Exercise set:
A. From the passage on large land carnivores, list the five predators for which the results are described as "grim".
B. In one to three sentences, explain why the leopard's fifth place is called "perhaps surprising" in the passage on large land carnivores, and why its broad tastes do not help it.

Passage for review:
-- Opening Marker --

So, Ripple’s PhD student, Christopher Wolf, began gathering data. He focused on the 17 largest land carnivores, particularly those that get more than 70 of their diet from meat. He then worked out which animals each hunter eats, and assessed the status of each victim.
For five of the seventeen predators—clouded leopard, Sunda clouded leopard, tiger, dhole (a wild Asian dog), and Ethiopian wolf—the results were grim. Large proportions of their prey are threatened, ranging from 40 percent for the Ethiopian wolf to 60 percent for the clouded leopard. “The level of threat their prey was facing was surprising to us,” says Wolf.
Most of these hunters are also dining from dwindling menus, with large proportions of their prey in decline. Once again, the two clouded leopards, tiger, and dhole top the list, with the leopard in fifth place. That’s perhaps surprising given that leopards are known for being flexible hunters, but their catholic tastes don’t matter when so many of their potential targets are in trouble.
“Before this paper, there had been some focus on prey depletion but it hadn’t been seen as a major issue,” says Wolf. “We hope it’ll lead to more research.”

-- Closing Marker --

Source data:
-- Opening Marker --

[1629, 3778, 3882], "bonded_neighbours_Å": {"O108": "H109 0.96, H110 0.96", "H109": "O108 0.96"}, "bader_charges_e": {"O108": -1.25, "H109": 0.62}, "homo_lumo_gap_eV": {"r²SCAN+rVV10": 7.19, "HSE06-D3(BJ)": 7.95}}, {"state": "the adsorbed complex", "is": "a minimum off the path, the lowest that was found with the gas whole, which may lie at another site", "energy_eV": -1.34, "lengths_Å": {"O108–H106": 2.16, "O105–H106": 0.98, "O108–H109": 0.97, "O105–Si74": 1.96, "O108–H91": 1.64}, "stiff_vibrations_per_cm": [1638, 1693, 3271, 3590, 3617, 3741], "bonded_neighbours_Å": {"Si74": "F101 1.58, F100 1.61, F103 1.66, O78 1.63, O105 1.96", "H91": "O90 0.99", "O105": "H106 0.98, H107 0.99, Si74 1.96", "H106": "O105 0.98", "O108": "H110 0.97, H109 0.97", "H109": "O108 0.97"}, "bader_charges_e": {"Si74": 3.29, "H91": 0.71, "O105": -1.36, "H106": 0.7, "O108": -1.32, "H109": 0.67, "sum over the atoms from the gas": 0.05}, "gap_eV": {"r²SCAN+rVV10": 6.42, "HSE06-D3(BJ)": 7.58}, "dipole_e_Å": -0.54}, {"state": "the path's start", "is": "a minimum", "energy_eV": -1.27, "lengths_Å": {"Si74–O105": 1.86, "O108–H106": 1.58, "O78–H109": 3.96, "O105–H106": 1.01, "O108–H109": 0.96, "Si74–O78": 1.64}}, {"state": "saddle 1", "is": "a saddle", "energy_eV": -0.66, "lengths_Å": {"Si74–O105": 1.71, "O108–H106": 1.1, "O78–H109": 1.82, "O105–H106": 1.36, "O108–H109": 0.99, "Si74–O78": 1.73}, "angles_deg": {"H106–O105–Si74": 120, "O78–Si74–O105": 86, "O105–H106–O108": 160, "H109–O108–H106": 94, "O108–H109–O78": 133, "Si74–O78–H109": 115}, "imaginary_wavenumber_per_cm": 151, "stiff_vibrations_per_cm": [1413, 1541, 1719, 1984, 3003, 3381, 3812], "bonded_neighbours_Å": {"Si74": "F101 1.61, F100 1.64, F103 1.66, O105 1.71, O78 1.73", "O78": "Si71 1.61, Si74 1.73", "O105": "H107 0.96, Si74 1.71", "H106": "O108 1.10", "O108": "H109 0.99, H110 1.01, H106 1.10", "H109": "O108 0.99"}, "bader_charges_e": {"Si74": 3.29, "O78": -1.6, "O105": -1.42, "H106": 0.69, "O108": -1.32, "H109": 0.71}, "gap_eV": {"r²SCAN+rVV10": 6.42, "HSE06-D3(BJ)": 7.56}, "dipole_e_Å": -0.54}, {"state": "intermediate 1", "is": "a minimum", "energy_eV": -0.73, "lengths_Å": {"Si74–O105": 1.65, "O108–H106": 0.97, "O78–H109": 1.12, "O105–H106": 2.05, "O108–H109": 1.31, "Si74–O78": 1.88}}, {"state": "intermediate 2", "is": "a minimum", "energy_eV": -0.78, "lengths_Å": {"Si74–O105": 1.63, "O108–H106": 0.97, "O78–H109": 1.06, "O105–H106": 2.67, "O108–H109": 1.44, "Si74–O78": 1.91}}, {"state": "saddle 2", "is": "a saddle", "energy_eV": -0.62, "lengths_Å": {"Si74–O105": 1.61, "O108–H106": 0.96, "O78–H109": 1.02, "O105–H106": 2.86, "O108–H109": 1.59, "Si74–O78": 2.38}, "angles_deg": {"H106–O105–Si74": 127, "O78–Si74–O105": 78, "O105–H106–O108": 112, "H109–O108–H106": 102, "O108–H109–O78": 169, "Si74–O78–H109": 114}, "imaginary_wavenumber_per_cm": 79, "stiff_vibrations_per_cm": [1311, 1653, 2815, 3582, 3796, 3830], "bonded_neighbours_Å": {"Si74": "F101 1.57, F103 1.58, F100 1.61, O105 1.61", "O78": "H109 1.02, Si71 1.64", "O105": "H107 0.96, Si74 1.61", "H106": "O108 0.96", "O108": "H106 0.96, H110 0.98", "H109": "O78 1.02"}, "bader_charges_e": {"Si74": 3.27, "O78": -1.51, "O105": -1.46, "H106": 0.64, "O108": -1.27, "H109": 0.7}, "gap_eV": {"r²SCAN+rVV10": 6.34, "HSE06-D3(BJ)": 7.42}, "dipole_e_Å": -0.14}, {"state": "the path's end", "is": "a minimum", "energy_eV": -0.89, "lengths_Å": {"Si74–O105": 1.59, "O108–H106": 0.96, "O78–H109": 1.0, "O105–H106": 4.48, "O108–H109": 1.68, "Si74–O78": 3.01}, "stiff_vibrations_per_cm": [1645, 3118, 3419, 3558, 3817], "bonded_neighbours_Å": {"Si74": "F101 1.57, F103 1.58, F100 1.59, O105 1.59", "O78": "H109 1.00, Si71 1.63", "O105": "H107 0.98, Si74 1.59", "H106": "O108 0.96", "O108": "H106 0.96, H110 0.98", "H109": "O78 1.00"}, "bader_charges_e": {"Si74": 3.27, "O78": -1.48, "O105": -1.49, "H106": 0.64, "O108": -1.28, "H109": 0.68}, "gap_eV": {"r²SCAN+rVV10": 6.47, "HSE06-D3(BJ)": 7.59}, "dipole_e_Å": -0.35}, {"state": "the surface after the step", "is": "a minimum", "lengths_Å": {"O78–H109": 0.98}, "stiff_vibrations_per_cm": [3497], "bonded_neighbours_Å": {"O78": "H109 0.98, Si71 1.62", "H109": "O78 0.98"}, "bader_charges_e": {"O78": -1.51, "H109": 0.71}, "gap_eV": {"r²SCAN+rVV10": 6.44, "HSE06-D3(BJ)": 7.53}, "band_edges_from_the_vacuum_eV": {"r²SCAN+rVV10": {"highest_filled": -7.96, "lowest_empty": -1.52}, "HSE06-D3(BJ)": {"highest_filled": -8.92, "lowest_empty": -1.39}}, "dipole_e_Å": -0.16}, {"state": "the first leaving gas", "is": "a molecule of H₂O", "lengths_Å": {"O108–H106": 0.96}, "stiff_vibrations_per_cm": [1634, 3778, 3881], "bonded_neighbours_Å": {"H106": "O108 0.96", "O108": "H106 0.96, H110 0.96"}, "bader_charges_e": {"H106": 0.61, "O108": -1.22}, "homo_lumo_gap_eV": {"r²SCAN+rVV10": 7.2, "HSE06-D3(BJ)": 7.96}}, {"state": "the second leaving gas", "is": "a molecule of SiHOF₃", "lengths_Å": {"Si74–O105": 1.6}, "stiff_vibrations_per_cm": [3877], "bonded_neighbours_Å": {"Si74": "F103 1.56, F101 1.57, F100 1.57, O105 1.60", "O105": "H107 0.96, Si74 1.60"}, "bader_charges_e": {"Si74": 3.28, "O105": -1.45}, "homo_lumo_gap_eV": {"r²SCAN+rVV10": 8.55, "HSE06-D3(BJ)": 9.34}}]}, "structures": {"about": "Positions in Å of the reacting groups and the atoms that hold them, with the vacuum along +z. The minima and saddles are r²SCAN+rVV10's.", "the path's start": "Si71 10.85 0.43 14.56; Si74 9.49 1.50 16.99; O78 9.71 0.49 15.72; F100 8.55 2.82 16.90; F101 10.00 1.02 18.41; F103 10.83 2.44 16.67; O105 7.87 0.65 17.35; H106 7.93 -0.34 17.55; H107 7.28 0.75 16.57; O108 7.79 -1.91 17.70; H109 8.48 -2.45 18.08; H110 7.65 -2.22 16.79", "saddle 1": "Si71 11.00 0.50 14.57; Si74 10.01 1.68 17.20; O78 10.12 0.52 15.91; F100 9.64 2.77 18.36; F101 11.52 1.42 17.70; F103 10.01 2.91 16.08; O105 8.78 0.67 17.83; H106 8.63 -0.60 17.38; H107 8.39 1.01 18.65; O108 8.84 -1.54 16.85; H109 9.61 -1.17 16.35; H110 8.15 -1.69 16.13", "saddle 2": "Si71 10.84 0.28 14.55; Si74 8.67 2.07 16.80; O78 9.64 0.21 15.67; F100 8.01 3.37 17.47; F101 10.16 2.16 17.31; F103 8.54 2.48 15.28; O105 7.82 0.83 17.38; H106 8.58 -1.92 17.39; H107 6.90 1.04 17.60; O108 9.39 -2.07 16.89; H109 9.64 -0.65 16.21; H110 9.13 -2.73 16.22", "the path's end": "Si71 10.73 0.28 14.57; Si74 8.77 2.83 16.86; O78 9.46 0.19 15.58; F100 8.56 4.21 17.62; F101 10.08 2.23 17.49; F103 9.08 3.19 15.36; O105 7.46 1.95 17.06; H106 9.02 -2.21 17.61; H107 7.04 1.50 16.30; O108 9.68 -2.08 16.92; H109 9.59 -0.54 16.25; H110 9.46 -2.74 16.24"}, "run_times": ["search for the lowest product with the learned potential PET-MAD and D3(BJ), 4 runs (102 to 110 atoms): 634 to 963 s each on 16 vCPUs (AMD EPYC).", "relaxations with the learned potential PET-MAD and D3(BJ) (104 atoms): 685 s on 8 vCPUs (Intel Xeon).", "search for the step's paths with the learned potential PET-MAD and D3(BJ) (110 atoms): 10,681 s on 16 vCPUs (AMD EPYC).", "starts for a second search with the learned potential PET-MAD and D3(BJ) (110 atoms): 724 s on 8 vCPUs (AMD EPYC).", "searches for saddles and their ends with a learned potential, and not DFT (110 atoms): 246 s on one shared H100.", "single points on a second search's paths with the learned potential PET-MAD and D3(BJ) (110 atoms): 326 s on 4 vCPUs (AMD EPYC).", "first guesses at the step's saddles with the learned potential PET-MAD and D3(BJ) (107 atoms): 471 s on 16 vCPUs (AMD EPYC).", "relaxations with a learned potential, and not DFT (101 atoms): 47 s on one shared H100.", "checks of the proposed structures with the learned potential PET-MAD and D3(BJ) (107 atoms): 65 s on 8 vCPUs (AMD EPYC).", "single points of a molecule or a capped cluster in HSE06-D3(BJ), ωB97M-V, r²SCAN+rVV10, in a triple-zeta basis, in PySCF, 9 runs (3 to 15 atoms): 12 to 108 s each on 8 vCPUs (AMD EPYC).", "CCSD(T) of a molecule or a capped cluster in a triple-zeta basis, with MP2 in a quadruple-zeta one, in PySCF, 5 runs (3 to 9 atoms): 6 to 102 s each on 8 vCPUs (AMD EPYC).", "CCSD(T) of a molecule or a capped cluster in a triple-zeta basis, with MP2 in a quadruple-zeta one, in PySCF, 4 runs (15 atoms): 329 to 462 s each on 16 vCPUs (AMD EPYC, Intel Xeon)."]}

6.593225, 6.409714], [2.886196, 0.001257, 16.668198], [8.434933, 5.647622, 16.67075], [5.669575, -0.045485, 16.661176], [5.649438, 2.834118, 16.375824], [5.669369, 5.697665, 16.68028], [4.285401, 1.42238, 18.554935], [7.085046, -1.437915, 18.568387], [4.236732, 7.087884, 18.565372], [7.051342, 4.221845, 18.58729], [4.254379, -1.412408, 18.658493], [5.667471, 2.819009, 0.006321], [5.648143, 5.641957, 0.006033], [2.82967, -0.000859, -0.00843], [8.488343, 5.625425, 0.015152], [5.67518, -0.007133, -0.005714], [7.042229, 4.224799, 2.038855], [4.252162, -1.410218, 1.941139], [4.215094, 1.396144, 1.983959], [7.082797, -1.389593, 2.019913], [4.25821, 7.059052, 2.033872], [8.485261, 5.71111, 3.922149], [5.646767, -0.000961, 3.965593], [0.002856, 0.010296, 4.271629], [5.683827, 5.665435, 3.941101], [2.870604, -0.026329, 3.96001], [5.948104, 0.918657, 14.251225], [5.326393, 4.798184, 14.256687], [1.935942, 0.344115, 14.260518], [4.232689, -1.394306, 14.541542], [9.351648, 5.372312, 14.246064], [5.102748, 6.822645, 12.35059], [7.321807, 5.138845, 12.345844], [3.955135, 0.575242, 12.351948], [6.176983, -1.104266, 12.344209], [-0.003512, 0.030324, 12.267829], [4.208028, -1.396252, 10.336806], [9.303979, 5.390161, 10.359548], [5.920288, 0.875597, 10.36237], [5.325251, 4.852398, 10.33728], [1.983162, 0.331564, 10.352339], [6.19013, -1.091104, 8.402458], [5.642617, 2.863285, 8.375073], [5.047071, 6.824861, 8.320722], [7.30564, 5.154943, 8.315341], [3.930397, 0.541671, 8.330499], [5.217226, 4.841427, 6.387337], [1.935358, 0.325533, 6.386491], [4.194235, -1.454209, 6.095624], [9.378587, 5.526187, 6.439276], [5.906686, 0.807318, 6.440576]]}, "relaxed_by_dft_angstrom": {"symbols": ["Al", "Al", "Al", "Al", "Al", "Al", "Al", "Al", "Al", "Al", "Al", "Al", "Al", "Al", "Al", "Al", "Al", "Al", "Al", "Al", "Al", "Al", "Al", "Al", "Al", "Al", "Al", "Al", "Al", "Al", "Al", "Al", "Al", "Al", "Al", "Al", "Al", "Al", "Al", "Al", "Al", "Al", "Al", "Al", "Al", "Al", "Br", "Al", "Al", "Al", "Al", "Al", "Al", "Al", "Al", "Al", "Al", "Al", "Al", "Al", "Al", "Al", "Al", "Al", "Al", "Al", "Al", "Al", "Al", "Al", "Al", "Al", "Al", "Al", "Al", "Al", "Al", "Al", "Al", "Al", "Al", "Al", "Al", "Al", "Al", "Al", "Al", "Al", "Al", "Al", "Al", "Al", "Al", "Al", "Al", "Al", "Al", "Al", "Al", "Al"], "cell": [[8.470856, -2.823619, 0.0], [2.823619, 8.470856, 0.0], [0.0, 0.0, 20.58118]], "positions": [[8.527292, 2.828718, 16.675692], [2.787286, 2.824839, 16.6679], [2.839859, 5.60034, 16.661802], [8.474229, -2.819967, 16.369743], [8.48438, 0.052245, 16.675308], [9.921524, 4.24946, 18.572804], [4.266737, 4.210312, 18.56928], [7.060828, 1.440588, 18.575307], [1.398893, 1.397003, 18.564993], [9.899319, 1.417647, 18.656811], [8.494774, -2.811566, -0.010089], [8.467106, -0.002256, -0.012138], [8.498771, 2.846465, 0.018732], [2.855157, 2.781954, -0.035303], [2.876823, 5.660474, -0.018684], [1.393045, 1.375392, 2.01178], [9.958957, 1.358369, 1.848553], [9.985123, 4.296833, 1.993127], [4.251828, 4.218777, 1.98022], [7.036202, 1.429173, 2.009058], [2.751463, 2.802141, 3.910895], [2.874239, 5.594286, 3.957617], [5.460323, 2.822542, 4.086181], [8.496461, 0.029513, 3.919961], [8.667218, 2.760426, 3.670252], [3.122591, 6.560927, 14.24705], [8.148374, -0.851472, 14.250681], [7.57801, 3.171874, 14.268112], [9.873205, 1.441067, 14.551831], [3.700775, 2.549359, 14.242067], [7.918565, 1.179809, 12.357096], [1.672363, 2.317859, 12.351705], [9.597551, 3.391567, 12.352881], [3.350736, 4.541272, 12.344064], [5.640738, 2.867804, 12.267008], [9.875416, 1.43901, 10.351311], [3.662445, 2.552258, 10.332698], [3.089893, 6.522224, 10.334968], [8.172633, -0.785034, 10.350865], [7.620338, 3.164598, 10.334285], [3.331346, 4.536567, 8.346747], [8.47261, -2.756933, 8.418806], [7.915026, 1.164068, 8.371083], [1.700785, 2.303651, 8.325925], [9.585041, 3.418809, 8.335703], [8.184232, -0.784869, 6.41148], [7.575279, 3.121072, 5.768155], [10.064572, 1.32247, 6.092341], [3.771179, 2.499198, 6.355167], [3.036288, 6.585825, 6.408805], [2.885249, -0.002712, 16.672612], [8.434054, 5.644862, 16.673061], [5.667278, -0.046776, 16.662736], [5.658882, 2.827028, 16.371742], [5.666418, 5.691036, 16.681445], [4.28264, 1.422935, 18.559037], [7.08442, -1.439477, 18.566201], [4.236571, 7.086, 18.56637], [7.050727, 4.221508, 18.585894], [4.253845, -1.411678, 18.656908], [5.66983, 2.821161, 0.004774], [5.653667, 5.649028, 0.007688], [2.834999, 0.004819, -0.00677], [8.493319, 5.630021, 0.010538], [5.682609, -0.004463, -0.005214], [7.059147, 4.227695, 2.02406], [4.258817, -1.402625, 1.942707], [4.236822, 1.402213, 1.981298], [7.08778, -1.403473, 2.018064], [4.259994, 7.074036, 2.033538], [8.490836, 5.718567, 3.916926], [5.666557, 0.010423, 3.967964], [0.015988, 0.003442, 4.266623], [5.687026, 5.677861, 3.937515], [2.885814, -0.005141, 3.954737], [5.944431, 0.916984, 14.252234], [5.323169, 4.794952, 14.257794], [1.932757, 0.341765, 14.266197], [4.233009, -1.38937, 14.550234], [9.348811, 5.370872, 14.247612], [5.096521, 6.821162, 12.353018], [7.320732, 5.140796, 12.355446], [3.950064, 0.570031, 12.354955], [6.172372, -1.104751, 12.345513], [-0.007604, 0.031051, 12.266903], [4.208746, -1.397135, 10.339488], [9.30199, 5.386277, 10.354493], [5.920183, 0.870759, 10.357852], [5.323304, 4.853472, 10.339394], [1.976977, 0.331164, 10.346645], [6.177865, -1.107442, 8.395355], [5.632748, 2.862657, 8.396176], [5.054428, 6.831682, 8.321873], [7.298421, 5.148751, 8.324982], [3.927681, 0.544836, 8.335535], [5.202323, 4.852396, 6.397894],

-- Closing Marker --

Answers to the tasks:
A.
- Clouded leopard
- Sunda clouded leopard
- Tiger
- Dhole (a wild Asian dog)
- Ethiopian wolf

B. The leopard's place is perhaps surprising because leopards are known for being flexible hunters. Their broad tastes don't matter, however, when so many of their potential targets are in trouble.